In intraday trading, the S&P 500 climbed as high as 4,793.30, a stone's throw away from its all-time closing high of 4,796.56 from January 3, 2022. The broad-market index finished just below here, at 4,783, up 0.04% on the day.
The blue chip Dow Jones Industrial Average, meanwhile, rose 0.1% to 37,710 – a new record closing high – while the tech-heavy Nasdaq Composite slipped 0.03% to 15,095. The Nasdaq remains about 6% below its all-time closing high of 16,057.44 from November 19, 2021.
Today's gains add to this year's Santa Claus rally, a period encompassing the last five trading days of December and the first two trading days in January when stocks historically do well.
"[T]hese 7 days are more likely to be higher than any other 7 days of the year, [with the S&P 500] up 79.5% of the time," writes Ryan Detrick, chief market strategist at Carson Group, on X. The data Detrick cites goes back to 1950, and shows the S&P 500 has averaged a 1.3% gain over the seven-day time frame.
Since its close on Thursday, December 21 – the start of this year's Santa Claus rally – the S&P 500 is up 0.8%.
Jobless claims edge higher
Thursday saw the busiest day for economic data this week. Most notably, a report from the Labor Department showed initial jobless claims rose 2,000 last week to 205,000.
"Jobless claims increased during the week ending December 23, but overall, they continue to trend sideways and have yet to show the sustained weakness that the Federal Reserve would like to see," says Eugenio Alemán, chief economist at Raymond James. "The labor market remains strong and reinforces our view that the Fed is likely to hold rates at current levels until the second half of 2024."

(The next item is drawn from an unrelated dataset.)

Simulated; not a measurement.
{"formula": "Cs3SrZn2F9", "space_group": "P-3m1", "property": "refractive index and optical absorption", "method": {"name": "r²SCAN by independent particles, moved to HSE06's gap, without excitons, local fields, phonons or spin–orbit coupling", "program": "dft", "known_error": "In our tests on 54 crystals with direct gaps over 1.2 eV, it missed the refractive index measured below the gap by 3% on average, while Abbe numbers were about a quarter too high, and absorption near the edge was often only half the measured."}, "notes": ["The onsets rest on HSE06's gap, which is too narrow in such halides, and leave out excitons, which lower a real edge and so take back part of that error. In our tests on five, that gap lay from 1.5 eV under the measured edge of absorption to 0.3 above it.", "The remaining notes are on the crystal's structure and ground state.", "The gap of a halide in r²SCAN is typically 25 to 35% too narrow, by our tests."], "values": {"refractive_index_at_long_wavelengths": 1.55, "electronic_permittivity": 2.39, "refractive_index_at_589_nm": 1.56, "birefringence_at_long_wavelengths": 0.0, "birefringence_at_589_nm": 0.0, "abbe_number": 89, "onset_of_direct_absorption_at_1_per_μm_eV": 7.82, "onset_above_band_gap_eV": 0.53, "onset_of_direct_absorption_at_10_per_μm_eV": 8.56, "direct_absorption_at_589_nm_per_μm": 0, "efficiency_of_an_ideal_solar_cell_0.5_μm_thick_by_direct_absorption_percent": 0.0}, "structure": {"cell": {"a": 6.179, "c": 7.611}, "sites": [["Cs", "1a", 0, 0, 0], ["Cs", "2d", "1/3", "2/3", 0.3257], ["Sr", "1b", 0, 0, 0.5], ["Zn", "2d", "1/3", "2/3", 0.8467], ["F", "3e", 0.5, 0, 0], ["F", "6i", 0.1802, 0.8198, 0.6878]], "relaxed_in": "r²SCAN", "starting_structure": "a calculated one from the Alexandria database"}, "ground_state": {"method": "r²SCAN", "program": "dft", "energy_above_hull_meV_per_atom": 29, "magnetic_order": "none"}, "notes_on_the_results": {"notes": ["Every transition is moved up by 1.61 eV, which makes the least direct gap 7.29 eV, as in HSE06. That is also its band gap.", "The transition across r²SCAN's least direct gap, at Γ, is weak: its Kane energy 2|p|²/m is 0.29 eV, as a mean over polarisations (0.43 across c and 0.00 along c). That is summed over the 2 transitions within about 0.03 eV of the lowest. The first transition at that point whose mean Kane energy is 1 eV or more lies 0.83 eV higher.", "Direct absorption that is under 1 per μm, but can still matter in a thick piece, begins at the least direct gap of 7.29 eV.", "Some polarisation reaches 1 per μm at 7.68 eV, and at 8.22 eV all of them do, a spread of 0.54 eV. By axis, it is first reached at 7.68 eV across c and 8.22 eV along c.", "Up to 14 eV, the mean ε₂, smoothed by 0.1 eV, has peaks of 1.3 at 10.6 eV and 2.5 at 11.8 eV."]}, "run_times": {"this_property": ["HSE06 single point with band energies (15 atoms, 18 k-points, bands at 2 k-points): 17 s on 16 vCPUs (AMD EPYC).", "r²SCAN single point with independent-particle optics (15 atoms, 100 k-points, 122 bands, k·p interpolation between the k-points): 64 s on 4 vCPUs (Intel Xeon).", "r²SCAN single point with independent-particle optics (15 atoms, 100 k-points, 1 k-point for the optics, 40 empty bands): 21 s on 4 vCPUs (Intel Xeon).", "Together these used 10 vCPU-minutes."]}}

More jobs data rolls in next week, including Friday's release of the December nonfarm payrolls report.
Microsoft can rally another 20%, analyst says
In single-stock news, Microsoft (MSFT, +0.3%) edged higher after Wedbush analyst Daniel Ives said it remains a "best ideas" pick. Ives also raised his price target on the mega-cap stock to $450 from $425, representing an implied upside of 20% to current levels.
The increased price target reflects "incrementally bullish recent AI [artificial intelligence] customer checks with 'game changing' Co-Pilot monetization now on the doorstep for MSFT into 2024," Ives writes in a note to clients. "We believe the stock still has yet to price in what we view as the next wave of cloud and AI growth coming to the Redmond story with fiscal with a strong competitive cloud edge vs Amazon and Google."
MSFT is set to close out 2023 up 57%, but it's only the third-best Dow Jones stock on the year. In first place is Salesforce (CRM, -0.4%) with its 101% gain and Intel (INTC, -0.7%) comes in a close second, up 91%.